Coalition Against Duck Shooting campaign director Laurie Levy said shooters have over the years “bragged” about befriending ducks and feeding them before shooting them during the duck hunting season.

But he said it’s the first time the group has evidence that ducks were likely coaxed with food before being killed.

“I think that’s the most cowardly act they can undertake,” Mr Levy said. “Those birds didn’t stand a chance — to lure birds in … where they think they’re dealing with human friends, and then to pull out a shotgun … I think, is one of the lowest acts I’ve seen in 31 years.”

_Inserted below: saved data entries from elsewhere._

VN₂ (I4/mmm, tetragonal)
functional: ML-r2SCAN, quasi-harmonic to first order
direction-averaged linear expansion coefficient αL(300 K) computed with the r2SCAN functional: 8 ×10⁻⁶ K⁻¹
Learned estimates of DFT results for real and hypothetical materials

Ca5Dy2O8 in Immm by ML-DFT-r2SCAN -> formation enthalpy -3.4 eV/atom
Al6CrO12 in No. 148 by ML-DFT-r2SCAN -> formation enthalpy -2.9 eV/atom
Surrogate-model predictions for materials that may not exist:

| Formula | Space group | Case | Theory | Remark | Result |
|---|---|---|---|---|---|
| TaNbBaOx glass (Ta:Nb:Ba = 86:9:5) | - | - | ML-r²SCAN+rVV10 | a learned potential made the glass | Young's modulus 86 GPa |
| TbY4Sb3Te12 | P1 | (010) surface | ML-r2SCAN | - | surface energy 0.32 J/m2 |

Estimates, from a fitted model

Columns: ML-estimated bandgap [eV]; ML-estimated enthalpy of formation [eV per atom]; ML-estimated highest phonon frequency [cm⁻¹]; ML-estimated low-frequency dielectric constant; ML-estimated modulus of rigidity [GPa]
P0.02As0.98: 0.66, 0.01, 303, 22, 26
SnS1.2O0.8: 2.34, -1.00, 561, 13, 31
BaNa2SnS3.76Se0.24: 2.96, -1.39, 371, 11, 16
As2CdS4: 2.15, -0.32, 388, 17, 14
SrFBiS1.96Se0.04: 1.01, -1.89, 343, 53, 26
TiAlCsS4: 2.29, -1.53, 543, 9, 11
Yb4Ga2O9: 4.57, -3.29, 723, 13, 65
HgRb2Cl4: 3.83, -1.64, 271, 7.5, 4.6
Eu2GaNbO6: 1.88, -3.06, 728, 25, 74
Mg0.8Zn0.2O: 6.04, -2.85, 570, 11, 110
ErSb2S4: 1.35, -0.96, 325, 38, 21
CsNdZnS3 (Cmcm): 3.24, -1.77, 335, 11, 18
K2MgZn3Te8Cd3: 2.03, -0.71, 252, 10, 12
Ca2K3VO6: 3.47, -2.61, 784, 10, 29
CuTi2SrSF7: 1.92, -3.15, 641, 13, 32
ErPS: 1.25, -1.72, 370, 19, 59
DyRbGeS4: 3.12, -1.47, 422, 10, 15
BaHg0.98Ge0.02S2: 1.95, -1.34, 330, 17, 19
FeV2Nb2O11: 1.83, -2.50, 954, 18, 48
Pd2CdSe3: 0.72, -0.43, 235, 18, 21
Mo2BiNdO9: 2.92, -2.28, 907, 19, 33
CsAs2S4: 2.28, -0.53, 420, 13, 9
Cu1.8S0.75Te0.25: 1.65, -0.21, 313, 14, 25
KB3O5: 6.86, -2.66, 1573, 4.9, 27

Melton resident Nathan Miles said the ducks were found by railway workers on Tuesday afternoon. He’s called on authorities to “fully investigate” the incident and prosecute the offenders.

“It’s disgusting, vile and cruel. It appears someone has fed these native water birds, gained their trust and then massacred and dumped their bodies,” Mr Miles said.

Star Weekly understands the Game Management Authority and RSPCA are both investigating the shooting.

Tom Whitty, a spokesman for state agriculture minister Jaala Pulford, said authorities were out in full force during the duck hunting season (which ends June 12 this year) to ensure people complied with hunting regulations and laws.

“We respect the fact that many people have deeply held and divergent views about duck hunting,” Mr Whitty said.

“However, the government recognises that hunting is a legitimate recreational activity, provided the rules are followed.

“In saying that, hunting must remain safe, responsible, and sustainable. That’s why extensive surveys of duck numbers and other environmental factors are undertaken before and throughout each season to inform decisions.”

The number of “active” duck shooters in Victoria has decreased dramatically from 85,000 to 15,000 people in the past 30 years, according to CADS. 

A  Roy Morgan research from 2007 found 75 per cent of Victorians wanted the shooting of native water birds for recreational purposes banned, while 20 per cent were against it being banned. Five per cent were undecided.